ASSIGNED TASK.
Use the court opinion to answer these short questions.
(a) How many times was the sixteen year old boy shot?
(b) How many objections to the prosecutor's closing arguments did the Appellant's attorney voice, according to the Appellant's admission?
(c) Which justice concurs with the dissent of SUNDBERG, J.?

GIVEN PASSAGE.
When the work product of a criminal is a mortally wounded husband, a wife who is *291 sexually assaulted and robbed, and a sixteen year old boy who is shot three times while trying to help the wounded man, there is little basis to complain of the State Attorneys' expressions in reasonably describing what happened and what should be done to the guilty party.

There was overwhelming eyewitness and circumstantial evidence to support a finding of guilt on all charges and a recommendation of a death sentence for first degree murder. There were absolutely no mitigating circumstances to reduce the penalty from death to life imprisonment.

While the rule against inflammatory and abusive argument by a state's attorney is clear, each case must be considered upon its own merits and within the circumstances pertaining when the questionable statements are made, and, if there is ample basis in the record to support the remarks, a conviction will be affirmed.[2] Our review of the record convinces us that the remarks complained of were not sufficient to deprive Appellant of a fair trial when the totality of the evidence is considered.[3]

Additionally, Appellant admits that his attorney voiced but a single objection to the prosecutor's closing arguments, that it was not directed to any of the allegedly inflammatory matter, and that his attorney waited until the fifth occasion to object at all. This Court has held that a prosecutor's challenged argument will be reviewed on appeal only when a timely objection is made.[4]

Accordingly, the judgments and sentences are affirmed.

It is so ordered.

ADKINS, C.J., ROBERTS and OVERTON, JJ., and FERRIS, Circuit Judge, concur.

SUNDBERG, J., dissents with an opinion, with which ENGLAND, J., concurs.

SUNDBERG, Justice (dissenting).

I dissent. Remarks made by the prosecutors during closing argument were so inflammatory and prejudicial that appellant should be afforded a new trial.

LISTED RECORDS.
Relaxed structures: U2Cr3Si

In U2Cr3Si, every U atom was replaced by La or Hf. Each began in the structure of U2Cr3Si, and the atoms and the lattice relaxed within its symmetry.

U2Cr3Si (P63/mmc), unstable to distortion according to a learned potential, relaxed in r2SCAN:
{"group": "P6_3/mmc", "cell": {"a": 5.079, "c": 8.053}, "sites": [["Cr", "6h", 0.1721, 0.3441, 0.75], ["Si", "2a", 0, 0, 0], ["U", "4f", "1/3", "2/3", 0.0882]]}

U2Cr3Si (P63/mmc), unstable to distortion according to a learned potential, relaxed in PBEsol:
{"group": "P6_3/mmc", "cell": {"a": 5.047, "c": 7.967}, "sites": [["Cr", "6h", 0.1719, 0.3438, 0.75], ["Si", "2a", 0, 0, 0], ["U", "4f", "1/3", "2/3", 0.0855]]}

La2Cr3Si (P63/mmc), relaxed in PBEsol:
{"group": "P6_3/mmc", "cell": {"a": 5.29, "c": 9.041}, "sites": [["Cr", "6h", 0.1373, 0.2747, 0.75], ["La", "4f", "1/3", "2/3", 0.0584], ["Si", "2a", 0, 0, 0]]}

Hf2Cr3Si (P63/mmc), relaxed in r2SCAN:
{"group": "P6_3/mmc", "cell": {"a": 4.955, "c": 8.243}, "sites": [["Cr", "6h", 0.173, 0.3461, 0.75], ["Hf", "4f", "1/3", "2/3", 0.0638], ["Si", "2a", 0, 0, 0]]}

Hf2Cr3Si (P63/mmc), relaxed in PBEsol:
{"group": "P6_3/mmc", "cell": {"a": 4.913, "c": 8.21}, "sites": [["Cr", "6h", 0.1725, 0.3451, 0.75], ["Hf", "4f", "1/3", "2/3", 0.0644], ["Si", "2a", 0, 0, 0]]}

La2Cr3Si (P63/mmc), held on the lattice of U2Cr3Si, relaxed in r2SCAN:
{"group": "P6_3/mmc", "cell": {"a": 5.079, "c": 8.052}, "sites": [["Cr", "6h", 0.1681, 0.3363, 0.75], ["La", "4f", "1/3", "2/3", 0.0607], ["Si", "2a", 0, 0, 0]]}

La2Cr3Si (P63/mmc), held on the lattice of U2Cr3Si, relaxed in PBEsol:
{"group": "P6_3/mmc", "cell": {"a": 5.047, "c": 7.967}, "sites": [["Cr", "6h", 0.168, 0.3361, 0.75], ["La", "4f", "1/3", "2/3", 0.0613], ["Si", "2a", 0, 0, 0]]}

SOLUTION BELOW.
(a) Three times.
(b) A single objection.
(c) ENGLAND, J.